◆ Your task ◆
Copy word for word, please, the lines of the entries below running from the one containing "Y 1.556 -2.788 -4.756" to the one containing "Y -1.914 -3.41 -9.52", both ends included.

---------- Available data ----------

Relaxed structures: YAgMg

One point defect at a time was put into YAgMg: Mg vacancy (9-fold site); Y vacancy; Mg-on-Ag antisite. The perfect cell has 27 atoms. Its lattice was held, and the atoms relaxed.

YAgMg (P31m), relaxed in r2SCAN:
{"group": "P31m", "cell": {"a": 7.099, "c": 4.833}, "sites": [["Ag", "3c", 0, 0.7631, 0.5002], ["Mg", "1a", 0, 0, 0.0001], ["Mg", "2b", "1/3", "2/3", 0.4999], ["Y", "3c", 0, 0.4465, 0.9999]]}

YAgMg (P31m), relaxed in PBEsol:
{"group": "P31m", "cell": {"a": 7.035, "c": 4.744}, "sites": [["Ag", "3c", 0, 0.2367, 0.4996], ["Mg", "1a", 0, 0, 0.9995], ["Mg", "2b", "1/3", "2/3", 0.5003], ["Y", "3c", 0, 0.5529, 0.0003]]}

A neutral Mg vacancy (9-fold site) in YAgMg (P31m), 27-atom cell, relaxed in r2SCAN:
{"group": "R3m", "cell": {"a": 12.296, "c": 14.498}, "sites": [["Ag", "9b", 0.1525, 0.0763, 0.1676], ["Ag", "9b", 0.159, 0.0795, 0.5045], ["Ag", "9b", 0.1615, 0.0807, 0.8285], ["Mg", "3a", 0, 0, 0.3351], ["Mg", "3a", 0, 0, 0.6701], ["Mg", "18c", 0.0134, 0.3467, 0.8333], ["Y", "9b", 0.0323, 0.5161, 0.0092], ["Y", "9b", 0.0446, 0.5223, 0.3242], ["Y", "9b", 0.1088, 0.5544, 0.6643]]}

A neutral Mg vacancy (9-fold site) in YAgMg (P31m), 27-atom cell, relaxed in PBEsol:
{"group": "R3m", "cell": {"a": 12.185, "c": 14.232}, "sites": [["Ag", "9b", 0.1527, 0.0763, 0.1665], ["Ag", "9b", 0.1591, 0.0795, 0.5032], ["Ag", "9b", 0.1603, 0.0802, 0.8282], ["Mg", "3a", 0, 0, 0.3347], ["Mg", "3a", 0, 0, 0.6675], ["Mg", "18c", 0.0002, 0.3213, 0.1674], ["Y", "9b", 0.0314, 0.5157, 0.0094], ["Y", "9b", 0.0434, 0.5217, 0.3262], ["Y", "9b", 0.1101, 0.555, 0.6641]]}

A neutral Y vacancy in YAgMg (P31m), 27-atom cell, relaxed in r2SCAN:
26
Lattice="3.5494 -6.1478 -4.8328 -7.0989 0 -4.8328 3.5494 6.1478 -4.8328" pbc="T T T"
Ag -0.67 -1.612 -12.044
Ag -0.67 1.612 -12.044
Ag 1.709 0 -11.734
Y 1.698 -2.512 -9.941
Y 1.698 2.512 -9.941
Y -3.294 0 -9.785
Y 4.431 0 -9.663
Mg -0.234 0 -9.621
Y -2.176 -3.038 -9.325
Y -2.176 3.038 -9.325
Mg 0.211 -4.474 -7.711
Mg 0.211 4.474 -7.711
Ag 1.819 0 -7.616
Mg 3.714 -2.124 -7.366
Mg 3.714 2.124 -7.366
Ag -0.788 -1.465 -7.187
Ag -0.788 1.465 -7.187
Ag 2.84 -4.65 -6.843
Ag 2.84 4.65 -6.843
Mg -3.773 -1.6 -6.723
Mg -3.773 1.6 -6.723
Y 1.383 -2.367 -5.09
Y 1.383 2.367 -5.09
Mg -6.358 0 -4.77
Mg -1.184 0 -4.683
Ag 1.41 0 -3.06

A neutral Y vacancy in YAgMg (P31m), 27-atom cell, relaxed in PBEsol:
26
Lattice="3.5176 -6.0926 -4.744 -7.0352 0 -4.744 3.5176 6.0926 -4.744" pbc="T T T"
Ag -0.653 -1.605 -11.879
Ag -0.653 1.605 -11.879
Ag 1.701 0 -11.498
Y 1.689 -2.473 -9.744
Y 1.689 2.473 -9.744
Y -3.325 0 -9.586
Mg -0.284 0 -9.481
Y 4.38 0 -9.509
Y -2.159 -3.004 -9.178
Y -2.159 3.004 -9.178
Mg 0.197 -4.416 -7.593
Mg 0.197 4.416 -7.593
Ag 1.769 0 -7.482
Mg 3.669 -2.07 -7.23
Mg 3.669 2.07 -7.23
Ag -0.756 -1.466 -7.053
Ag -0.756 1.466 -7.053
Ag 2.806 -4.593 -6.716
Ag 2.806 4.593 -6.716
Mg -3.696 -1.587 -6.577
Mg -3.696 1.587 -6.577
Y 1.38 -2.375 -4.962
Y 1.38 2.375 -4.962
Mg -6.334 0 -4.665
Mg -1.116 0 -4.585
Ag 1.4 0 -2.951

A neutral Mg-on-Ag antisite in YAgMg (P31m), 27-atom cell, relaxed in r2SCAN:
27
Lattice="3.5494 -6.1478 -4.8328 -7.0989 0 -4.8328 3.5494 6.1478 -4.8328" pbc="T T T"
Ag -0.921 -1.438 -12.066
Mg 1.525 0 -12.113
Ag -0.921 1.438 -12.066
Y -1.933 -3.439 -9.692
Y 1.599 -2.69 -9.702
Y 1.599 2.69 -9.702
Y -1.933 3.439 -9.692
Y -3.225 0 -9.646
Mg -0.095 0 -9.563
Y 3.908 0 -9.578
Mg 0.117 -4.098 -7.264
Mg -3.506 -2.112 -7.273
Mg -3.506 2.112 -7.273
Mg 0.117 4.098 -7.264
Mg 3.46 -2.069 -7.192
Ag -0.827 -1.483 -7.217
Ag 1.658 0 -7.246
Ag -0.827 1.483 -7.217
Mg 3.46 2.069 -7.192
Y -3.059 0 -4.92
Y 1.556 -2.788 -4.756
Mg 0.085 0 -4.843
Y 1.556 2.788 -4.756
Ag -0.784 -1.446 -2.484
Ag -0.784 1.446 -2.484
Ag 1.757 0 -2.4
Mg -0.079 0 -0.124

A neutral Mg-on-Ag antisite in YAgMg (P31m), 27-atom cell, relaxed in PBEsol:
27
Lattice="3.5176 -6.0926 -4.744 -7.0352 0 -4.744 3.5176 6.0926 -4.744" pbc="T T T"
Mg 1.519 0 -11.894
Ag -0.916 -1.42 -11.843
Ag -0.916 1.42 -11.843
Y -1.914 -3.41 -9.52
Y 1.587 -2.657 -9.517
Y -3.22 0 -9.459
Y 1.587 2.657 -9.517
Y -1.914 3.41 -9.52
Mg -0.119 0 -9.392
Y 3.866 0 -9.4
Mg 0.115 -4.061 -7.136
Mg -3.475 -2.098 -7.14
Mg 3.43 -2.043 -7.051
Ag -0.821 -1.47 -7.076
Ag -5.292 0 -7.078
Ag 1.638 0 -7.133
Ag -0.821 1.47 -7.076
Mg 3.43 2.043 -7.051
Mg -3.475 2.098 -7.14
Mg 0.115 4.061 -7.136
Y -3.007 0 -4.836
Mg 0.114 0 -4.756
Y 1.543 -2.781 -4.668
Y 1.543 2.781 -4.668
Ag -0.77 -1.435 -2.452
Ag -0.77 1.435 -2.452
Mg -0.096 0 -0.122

----------

◆ Solution ◆
Y 1.556 -2.788 -4.756
Mg 0.085 0 -4.843
Y 1.556 2.788 -4.756
Ag -0.784 -1.446 -2.484
Ag -0.784 1.446 -2.484
Ag 1.757 0 -2.4
Mg -0.079 0 -0.124

A neutral Mg-on-Ag antisite in YAgMg (P31m), 27-atom cell, relaxed in PBEsol:
27
Lattice="3.5176 -6.0926 -4.744 -7.0352 0 -4.744 3.5176 6.0926 -4.744" pbc="T T T"
Mg 1.519 0 -11.894
Ag -0.916 -1.42 -11.843
Ag -0.916 1.42 -11.843
Y -1.914 -3.41 -9.52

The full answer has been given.